This same operation in a different language like C would require something closer to 10 lines of code. Additionally, C is a compiled language where the entire program is organized and optimized to be run in binary machine code, rather than the line-by-line execution of R. As a result, C has the potential for greater efficiencies that are unavailable to R. All is not lost though because many R functions are written in C, C++, or Fortran. For example, lme4
a popular package for mixed-effect models is written mostly in C++. The apply
family is one of those examples and by using it, the bulk of the operations are being executed in C. By trusting your computer to execute the operations in the most efficient way possible, operations tend to run faster.

WHAT YOU HAVE TO DO:
Please answer these from the text on R and C above:
(a) Roughly how many lines of code would the same operation need in a language like C?
(b) In which language is lme4 mostly written?
(c) When the apply family is used, in which language is the bulk of the operations executed?

DATA PROVIDED:
Ca -4.911 -3.315 -0.003
O -3.401 -1.661 -0.006
O -9.954 -1.617 -0.007
O -7.001 4.88 -0.04

O in place of one Ca atom (Ca29O33Os2, charge -2), loosely relaxed in r2SCAN:
64
Lattice="0 0 -9.5019 -6.7472 -6.6934 0 -6.7472 6.6934 0" pbc="T T T"
Ca -3.492 -1.777 -7.362
Ca -6.698 -5.038 -7.242
O -8.451 -3.381 -7.151
Ca -10.148 -1.673 -7.165
Ca -6.716 -1.75 -7.209
O -11.83 -0.059 -7.204
O -1.69 0.027 -7.24
Ca -3.366 1.632 -7.161
Ca -10.254 1.655 -7.219
O -8.475 3.311 -7.152
O -5.095 3.334 -7.159
Ca -6.823 5.052 -7.22
O -8.47 -0.016 -7.114
O -5.08 0.006 -7.142
Ca -6.798 1.65 -7.132
O -5.121 -3.41 -6.958
O -6.797 -5.105 -4.756
Ca -8.423 -3.378 -4.755
Ca -5.079 -3.369 -4.758
O -10.163 -1.706 -4.754
O -6.79 -1.679 -4.755
O -3.377 -1.667 -4.754
Ca -5.071 -0.058 -4.754
Ca -11.844 -0.015 -4.756
Ca -8.462 -0.023 -4.753
Ca -1.727 -0.032 -4.758
O -10.154 1.608 -4.755
O -6.765 1.667 -4.754
O -3.393 1.654 -4.753
Ca -8.518 3.331 -4.754
Ca -5.098 3.336 -4.755
O -6.788 5.012 -4.755
O -5.123 -3.409 -2.558
O -8.45 -3.38 -2.359
O -8.471 -0.016 -2.392
O -5.078 0.007 -2.367
Ca -6.798 1.649 -2.376
O -8.474 3.311 -2.356
Ca -6.699 -5.037 -2.271
Ca -10.15 -1.673 -2.342
Ca -6.715 -1.748 -2.302
O -11.83 -0.058 -2.31
O -1.689 0.027 -2.266
Ca -3.366 1.634 -2.346
Ca -10.256 1.657 -2.289
O -5.096 3.334 -2.35
Ca -6.823 5.053 -2.291
Ca -3.489 -1.776 -2.15
O -6.602 -5.323 -0.005
Ca -8.36 -3.357 -0.004
O -4.3 -2.149 -0.008
O -10.129 -1.755 -0.003
O -6.986 -1.58 -0.003
O -2.47 -1.403 0
Os -11.704 -0.066 -0.006
Ca -5.168 -0.093 -0.003

Relaxed structures from a DFT study of interstitial H at the extrinsic stacking fault on (0001) in GaN (P63mc)

They can include metastable forms and reference structures, such as a clean host or a free molecule. Learned potentials proposed many of the starting structures, and made any amorphous part.

A guest at one site (Ga132HN132, charge +1), relaxed in r2SCAN:
265
Lattice="9.551 -5.5143 0 0 11.0286 0 0 0 28.5262" pbc="T T T"
Ga 4.779 -2.754 0.007
Ga 7.963 -2.755 0.006
Ga 0.004 0.003 0.007
Ga 3.188 0.003 0.007
Ga 6.371 0.003 0.007
Ga 1.596 2.76 0.006
Ga 4.78 2.76 0.006
Ga 7.963 2.76 0.006
Ga 0.004 5.517 0.006
Ga 3.188 5.517 0.006
Ga 6.371 5.517 0.006
Ga 1.596 8.274 0.007
N 4.779 -2.757 1.954
N 7.963 -2.757 1.954
N 0.004 0 1.954
N 3.188 0 1.954
N 6.371 0 1.954
N 1.596 2.757 1.954
N 4.779 2.757 1.954
N 7.963 2.757 1.954
N 0.004 5.514 1.954
N 3.188 5.514 1.954
N 6.371 5.514 1.954
N 1.596 8.271 1.954
Ga 6.371 -3.676 2.594
Ga 1.596 -0.919 2.595
Ga 4.779 -0.919 2.595
Ga 7.963 -0.919 2.594
Ga 0.004 1.838 2.594
Ga 3.188 1.838 2.594
Ga 6.371 1.838 2.594
Ga 1.596 4.595 2.594
Ga 4.779 4.595 2.594
Ga 7.963 4.595 2.594
Ga 0.004 7.352 2.594
Ga 3.188 7.352 2.595
N 6.371 -3.679 4.545
N 1.596 -0.922 4.545
N 4.78 -0.922 4.545
N 7.963 -0.922 4.545
N 0.004 1.835 4.545
N 3.188 1.835 4.545
N 6.371 1.835 4.545
N 1.596 4.592 4.545
N 4.779 4.592 4.545
N 7.963 4.592 4.545
N 0.004 7.349 4.545
N 3.188 7.349 4.545
Ga 7.963 -2.761 5.181
Ga 3.188 -0.003 5.182
Ga 6.372 -0.003 5.182
Ga 1.596 2.754 5.182
Ga 4.78 2.754 5.182
Ga 7.963 2.754 5.181
Ga 0.004 5.511 5.181
Ga 3.188 5.511 5.182
Ga 6.371 5.511 5.181
Ga 1.596 8.268 5.182
Ga 4.78 8.268 5.182
Ga 0.004 11.025 5.182
N 7.963 -2.764 7.135
N 3.188 -0.006 7.136
N 6.372 -0.006 7.135
N 1.596 2.752 7.135
N 4.78 2.752 7.135
N 7.963 2.751 7.135
N 0.005 5.509 7.135
N 3.188 5.509 7.136
N 6.371 5.509 7.135
N 1.596 8.265 7.135
N 4.78 8.265 7.135
N 0.003 11.022 7.135
Ga 4.78 -0.926 7.768
Ga 7.965 -0.926 7.767
Ga 0.004 1.832 7.768
Ga 3.188 1.832 7.768
Ga 6.372 1.832 7.768
Ga 1.596 4.59 7.769
Ga 4.779 4.59 7.769
Ga 7.962 4.588 7.767
Ga 0.004 7.346 7.769
Ga 3.188 7.347 7.77
Ga 6.371 7.346 7.769
Ga 1.596 10.103 7.768
N 4.781 -0.928 9.725
N 7.967 -0.929 9.723
N 0.004 1.829 9.725
N 3.188 1.83 9.725
N 6.371 1.829 9.725
N 1.597 4.588 9.726
N 4.779 4.588 9.726
N 7.96 4.585 9.723
N 0.004 7.344 9.726
N 3.188 7.345 9.727
N 6.372 7.344 9.726
N 1.595 10.1 9.725
Ga 3.188 -0.01 10.349
Ga 6.376 -0.011 10.348
Ga 0 11.017 10.348
Ga 7.964 -2.767 10.355
Ga 1.596 2.75 10.351
Ga 4.78 2.75 10.351
Ga 7.962 2.747 10.355
Ga 0.005 5.506 10.356
Ga 3.188 5.507 10.354
Ga 6.371 5.506 10.356
Ga 1.595 8.262 10.356
Ga 4.78 8.262 10.356
N 7.965 -2.77 12.317
N 3.188 -0.012 12.313
N 6.381 -0.017 12.309
N 1.596 2.746 12.316
N 4.78 2.746 12.316
N 7.961 2.745 12.317
N 0.006 5.503 12.318
N 3.188 5.506 12.318
N 6.37 5.503 12.318
N 9.546 5.498 12.309
N 1.595 8.261 12.319
N 4.78 8.261 12.319
Ga 6.375 -1.852 12.948
Ga 1.582 0.9 12.918
Ga 4.794 0.9 12.918
Ga 7.967 0.908 12.95
Ga 0.003 3.666 12.948
Ga 3.188 3.671 12.937
Ga 6.373 3.666 12.948
Ga 7.96 6.422 12.95
Ga 0.001 9.176 12.948
Ga 3.188 9.177 12.948
Ga 1.595 6.423 12.951
Ga 4.78 6.423 12.951
N 6.375 -1.852 14.911
N 1.573 0.891 14.89
N 4.803 0.891 14.89
N 7.964 0.908 14.912
N 3.188 3.649 14.919
N 0.002 3.665 14.912
N 6.373 3.665 14.912
N 1.598 6.418 14.914
N 4.778 6.418 14.914
N 7.962 6.422 14.912
N 0 9.177 14.911
N 3.188 9.178 14.912
Ga 3.188 1.764 15.379
Ga 9.545 -3.682 15.546
Ga 4.786 -0.943 15.537
Ga 6.381 1.833 15.546
Ga 1.585 4.585 15.547
Ga 4.791 4.585 15.547
Ga 0.005 7.341 15.547
Ga 6.371 7.341 15.547
Ga 1.59 10.085 15.537
Ga 7.963 -0.928 15.55
Ga 7.964 4.587 15.55
Ga 3.188 7.339 15.55
H 3.188 2.907 17.042
N 6.36 -3.668 17.504
N 9.531 -3.681 17.507
N 1.598 -0.894 17.498
N 4.777 -0.894 17.498
N 7.966 -0.917 17.508
N 6.396 1.833 17.507
N 3.188 1.972 17.479
N 1.595 4.587 17.515
N 4.781 4.587 17.515
N 7.961 4.597 17.508
N 0.015 7.36 17.504
N 3.188 7.354 17.508
Ga 4.775 -2.754 18.156
Ga 7.94 -2.751 18.16
Ga 3.188 -0.053 18.162
Ga 6.385 0.001 18.162
Ga 1.471 2.786 18.234
Ga 4.904 2.786 18.234
Ga 7.986 2.763 18.16
Ga 0.001 5.528 18.158
Ga 3.188 5.521 18.17
Ga 6.374 5.528 18.158
Ga 9.541 5.516 18.162
Ga 1.601 8.274 18.156
N 4.776 -2.741 20.101
N 7.961 -2.749 20.106
N 0.001 0.01 20.106
N 3.188 0.032 20.08
N 6.374 0.01 20.106
N 1.582 2.767 20.139
N 4.793 2.767 20.139
N 7.966 2.765 20.106
N 0.005 5.525 20.105
N 3.188 5.522 20.112
N 6.37 5.525 20.105
N 1.599 8.288 20.101
Ga 6.367 -3.664 20.757
Ga 9.537 -3.676 20.778
Ga 1.591 -0.906 20.754
Ga 4.784 -0.906 20.754
Ga 7.966 -0.912 20.759
Ga 6.39 1.838 20.778
Ga 3.188 1.857 20.766
Ga 1.593 4.618 20.772
Ga 4.782 4.618 20.772
Ga 7.96 4.602 20.759
Ga 0.008 7.364 20.757
Ga 3.188 7.366 20.757
N 6.369 -3.667 22.7
N 1.599 -0.908 22.694
N 4.776 -0.908 22.694
N 7.963 -0.911 22.701
N 0 1.844 22.712
N 3.188 1.847 22.701
N 6.375 1.844 22.712
N 1.595 4.605 22.709
N 4.78 4.605 22.709
N 7.963 4.603 22.701
N 0.006 7.362 22.7
N 3.188 7.361 22.699
Ga 4.778 -2.748 23.349
Ga 1.597 8.281 23.349
Ga 7.959 -2.748 23.356
Ga 0.004 0.005 23.354
Ga 3.188 0.009 23.354
Ga 6.371 0.005 23.354
Ga 1.594 2.766 23.355
Ga 4.781 2.766 23.355
Ga 7.967 2.766 23.356
Ga 0.002 5.524 23.355
Ga 3.188 5.525 23.356
Ga 6.373 5.524 23.355
N 4.779 -2.75 25.293
N 7.962 -2.751 25.297
N 0.005 0.004 25.296
N 3.188 0.006 25.295
N 6.371 0.004 25.296
N 1.596 2.763 25.297
N 4.779 2.763 25.297
N 7.964 2.763 25.297
N 0.003 5.521 25.297
N 3.188 5.521 25.298
N 6.372 5.521 25.297
N 1.596 8.278 25.293
Ga 6.37 -3.67 25.944
Ga 1.596 -0.914 25.944
Ga 4.779 -0.914 25.944
Ga 7.963 -0.914 25.945
Ga 0.004 1.843 25.943
Ga 3.188 1.844 25.944
Ga 6.372 1.843 25.943
Ga 1.595 4.601 25.944
Ga 4.78 4.601 25.944
Ga 7.963 4.601 25.945
Ga 0.005 7.359 25.944
Ga 3.188 7.359 25.943
N 6.371 -3.673 27.888
N 1.596 -0.916 27.888
N 4.779 -0.916 27.888
N 7.963 -0.916 27.889
N 0.004 1.841 27.888
N 3.188 1.841 27.889
N 6.371 1.841 27.888
N 1.596 4.598 27.888
N 4.78 4.598 27.888
N 7.963 4.598 27.889
N 0.005 7.356 27.888
N 3.188 7.356 27.888

A guest at one site (Ga132HN132, charge +1), relaxed in r2SCAN:
265
Lattice="9.551 -5.5143 0 0 11.0286 0 0 0 28.5262" pbc="T T T"
Ga 4.777 -2.754 0.003
Ga 7.96 -2.754 0.002
Ga 0.002 0.003 0.002
Ga 3.185 0.003 0.002
Ga 6.368 0.003 0.002
Ga 1.593 2.76 0.002
Ga 4.777 2.76 0.002
Ga 7.961 2.76 0.002
Ga 0.001 5.518 0.002
Ga 3.185 5.518 0.001
Ga 6.369 5.518 0.002
Ga 1.593 8.275 0.003
N 4.777 -2.757 1.951
N 7.961 -2.758 1.951
N 0.001 0 1.951
N 3.185 0 1.951
N 6.369 0 1.951
N 1.593 2.757 1.951
N 4.777 2.757 1.951
N 7.96 2.757 1.951
N 0.001 5.514 1.951
N 3.185 5.514 1.95
N 6.369 5.514 1.951
N 1.593 8.271 1.951
Ga 6.369 -3.677 2.588
Ga 1.593 -0.92 2.589
Ga 4.777 -0.92 2.589
Ga 7.961 -0.92 2.588
Ga 0.001 1.837 2.588
Ga 3.185 1.838 2.588
Ga 6.369 1.837 2.588
Ga 1.593 4.595 2.588
Ga 4.777 4.595 2.588
Ga 7.96 4.595 2.588
Ga 0.001 7.352 2.588
Ga 3.185 7.352 2.589
N 4.777 -0.923 4.541
N 7.961 -0.923 4.54
N 0.002 1.834 4.54
N 3.185 1.834 4.541
N 6.369 1.834 4.54
N 1.594 4.591 4.54
N 4.777 4.591 4.54
N 7.96 4.591 4.54
N 0.002 7.348 4.539
N 3.185 7.348 4.54
N 6.369 7.348 4.539
N 1.593 10.105 4.541
Ga 7.96 -2.762 5.173
Ga 3.185 -0.005 5.174
Ga 6.369 -0.005 5.174
Ga 1.593 2.753 5.174
Ga 4.777 2.753 5.174
Ga 7.961 2.752 5.173
Ga 0.002 5.51 5.173
Ga 3.185 5.51 5.174
Ga 6.368 5.51 5.173
Ga 1.593 8.267 5.174
Ga 4.777 8.267 5.174
Ga 0.001 11.024 5.174
N 7.96 -2.766 7.127
N 3.185 -0.008 7.129
N 6.37 -0.009 7.129
N 7.961 2.748 7.127
N 1.593 2.75 7.129
N 4.777 2.75 7.129
N 0.003 5.508 7.128
N 3.185 5.508 7.13
N 6.368 5.508 7.128
N 1.593 8.263 7.129
N 4.777 8.263 7.129
N 0 11.02 7.129
Ga 4.778 -0.928 7.757
Ga 7.964 -0.929 7.757
Ga 0 1.83 7.757
Ga 3.185 1.83 7.756
Ga 6.37 1.83 7.757
Ga 1.593 4.589 7.759
Ga 4.777 4.589 7.759
Ga 7.957 4.585 7.757
Ga 0.001 7.344 7.762
Ga 3.185 7.346 7.76
Ga 6.369 7.344 7.762
Ga 1.592 10.1 7.757
N 4.78 -0.931 9.716
N 7.969 -0.935 9.713
N 0.001 1.824 9.716
N 3.185 1.827 9.715
N 6.369 1.824 9.716
N 1.595 4.587 9.718
N 4.776 4.587 9.718
N 7.952 4.579 9.713
N 0.001 7.341 9.72
N 3.185 7.347 9.718
N 6.369 7.341 9.72
N 1.591 10.097 9.716
Ga 7.962 -2.771 10.348
Ga 3.185 -0.015 10.331
Ga 6.38 -0.018 10.329
Ga 1.591 2.748 10.334
Ga 4.779 2.748 10.334
Ga 7.959 2.744 10.348
Ga 0.003 5.504 10.35
Ga 3.185 5.511 10.339
Ga 6.367 5.504 10.35
Ga 9.541 5.496 10.329
Ga 1.592 8.26 10.35
Ga 4.779 8.26 10.35
N 7.965 -2.775 12.31
N 3.185 -0.014 12.301
N 6.393 -0.028 12.29
N 1.592 2.743 12.303
N 4.778 2.743 12.303
N 7.956 2.739 12.31
N 0.005 5.5 12.313
N 3.185 5.515 12.305
N 6.365 5.5 12.313
N 9.528 5.486 12.29
N 1.592 8.259 12.312
N 4.779 8.259 12.312
Ga 6.375 -1.86 12.945
Ga 9.55 -1.85 12.946
Ga 1.556 0.884 12.871
Ga 4.814 0.884 12.871
Ga 7.968 0.905 12.949
Ga 3.185 3.688 12.894
Ga 6.371 3.665 12.946
Ga 9.546 3.654 12.945
Ga 7.954 6.419 12.949
Ga 3.185 9.172 12.944
Ga 1.59 6.424 12.951
Ga 4.78 6.424 12.951
N 6.373 -1.855 14.904
N 1.556 0.88 14.862
N 4.814 0.88 14.862
N 7.957 0.907 14.909
N 3.185 3.65 14.899
N 0.001 3.665 14.907
N 6.369 3.665 14.907
N 9.548 3.66 14.904
N 1.596 6.413 14.911
N 4.774 6.413 14.911
N 7.964 6.421 14.909
N 3.185 9.175 14.904
Ga 3.185 1.758 15.095
Ga 4.782 -0.955 15.544
Ga 1.588 10.074 15.544
Ga 9.541 -3.675 15.556
Ga 7.958 -0.928 15.554
Ga 6.38 1.839 15.556
Ga 1.578 4.582 15.558
Ga 4.792 4.582 15.559
Ga 7.963 4.586 15.554
Ga 0.001 7.338 15.551
Ga 3.185 7.335 15.554
Ga 6.369 7.338 15.551
H 3.185 2.447 16.83
N 6.364 -3.668 17.503
N 1.593 -0.904 17.493
N 4.777 -0.904 17.493
N 7.961 -0.914 17.507
N 0 1.844 17.51
N 6.37 1.844 17.51
N 1.592 4.595 17.513
N 4.778 4.595 17.513
N 7.96 4.601 17.507
N 0.006 7.36 17.503
N 3.185 7.354 17.506
N 3.185 1.923 17.705
Ga 3.185 -0.018 18.144
Ga 9.548 -5.508 18.162
Ga 4.774 -2.752 18.156
Ga 7.948 -2.75 18.16
Ga 6.373 0.006 18.162
Ga 9.548 0.016 18.16
Ga 7.973 2.765 18.16
Ga 3.185 5.52 18.169
Ga 6.373 5.53 18.16
Ga 1.596 8.277 18.156
Ga 1.504 2.806 18.256
Ga 4.865 2.806 18.256
N 4.775 -2.741 20.1
N 7.958 -2.747 20.105
N 0 0.013 20.105
N 3.185 0.026 20.084
N 6.369 0.013 20.105
N 7.963 2.768 20.105
N 0.001 5.528 20.106
N 3.185 5.523 20.113
N 6.368 5.528 20.106
N 1.595 8.288 20.1
N 1.573 2.777 20.165
N 4.796 2.777 20.165
Ga 6.365 -3.661 20.756
Ga 9.534 -3.672 20.782
Ga 1.594 -0.903 20.752
Ga 4.776 -0.903 20.752
Ga 7.961 -0.909 20.757
Ga 6.387 1.842 20.782
Ga 3.185 1.855 20.77
Ga 1.589 4.623 20.782
Ga 4.781 4.623 20.782
Ga 7.96 4.605 20.757
Ga 0.005 7.367 20.756
Ga 3.185 7.367 20.754
N 6.367 -3.665 22.7
N 9.547 -3.669 22.716
N 1.595 -0.907 22.695
N 4.775 -0.907 22.695
N 7.961 -0.91 22.701
N 3.185 1.848 22.708
N 6.374 1.845 22.716
N 1.593 4.611 22.717
N 4.777 4.611 22.717
N 7.96 4.605 22.701
N 0.003 7.364 22.7
N 3.185 7.364 22.698
Ga 4.775 -2.746 23.347
Ga 1.594 8.283 23.347
Ga 7.956 -2.746 23.355
Ga 0.001 0.006 23.354
Ga 3.185 0.009 23.352
Ga 6.368 0.006 23.354
Ga 9.549 0.013 23.355
Ga 1.591 2.768 23.354
Ga 4.779 2.768 23.354
Ga 7.965 2.768 23.355
Ga 3.185 5.53 23.36
Ga 6.372 5.528 23.355
N 4.776 -2.749 25.292
N 7.959 -2.749 25.298
N 0.002 0.005 25.296
N 3.185 0.007 25.295
N 6.368 0.005 25.296
N 1.593 2.764 25.297
N 4.777 2.764 25.297
N 7.962 2.765 25.298
N -0.001 5.523 25.298
N 3.185 5.523 25.301
N 6.37 5.523 25.298
N 1.593 8.279 25.292
Ga 6.367 -3.668 25.942
Ga 1.594 -0.913 25.941
Ga 4.776 -0.913 25.941
Ga 7.96 -0.912 25.943
Ga 0.001 1.844 25.94
Ga 3.185 1.845 25.941
Ga 6.369 1.844 25.94
Ga 1.592 4.603 25.941
Ga 4.778 4.603 25.941
Ga 7.961 4.602 25.943
Ga 0.002 7.36 25.942
Ga 3.185 7.361 25.941
N 6.368 -3.672 27.888
N 1.593 -0.916 27.887
N 4.777 -0.916 27.887
N 7.96 -0.915 27.888
N 0.001 1.841 27.887
N 3.185 1.841 27.887
N 6.369 1.841 27.887
N 1.593 4.599 27.887
N 4.777 4.599 27.887
N 7.961 4.599 27.888
N 0.002 7.356 27.888
N 3.185 7.357 27.887

A guest at one site (Ga132HN132, charge +1), relaxed in r2SCAN:
265
Lattice="9.551 -5.5143 0 0 11.0286 0 0 0 28.5262" pbc="T T T"
N 7.958 -2.763 1.945
N 3.184 -0.007 1.948
N 6.369 -0.006 1.944
N 1.591 2.751 1.948
N 4.776 2.751 1.948
N 7.96 2.751 1.945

PROBLEM SOLUTION:
(a) Something closer to 10 lines.
(b) C++.
(c) C.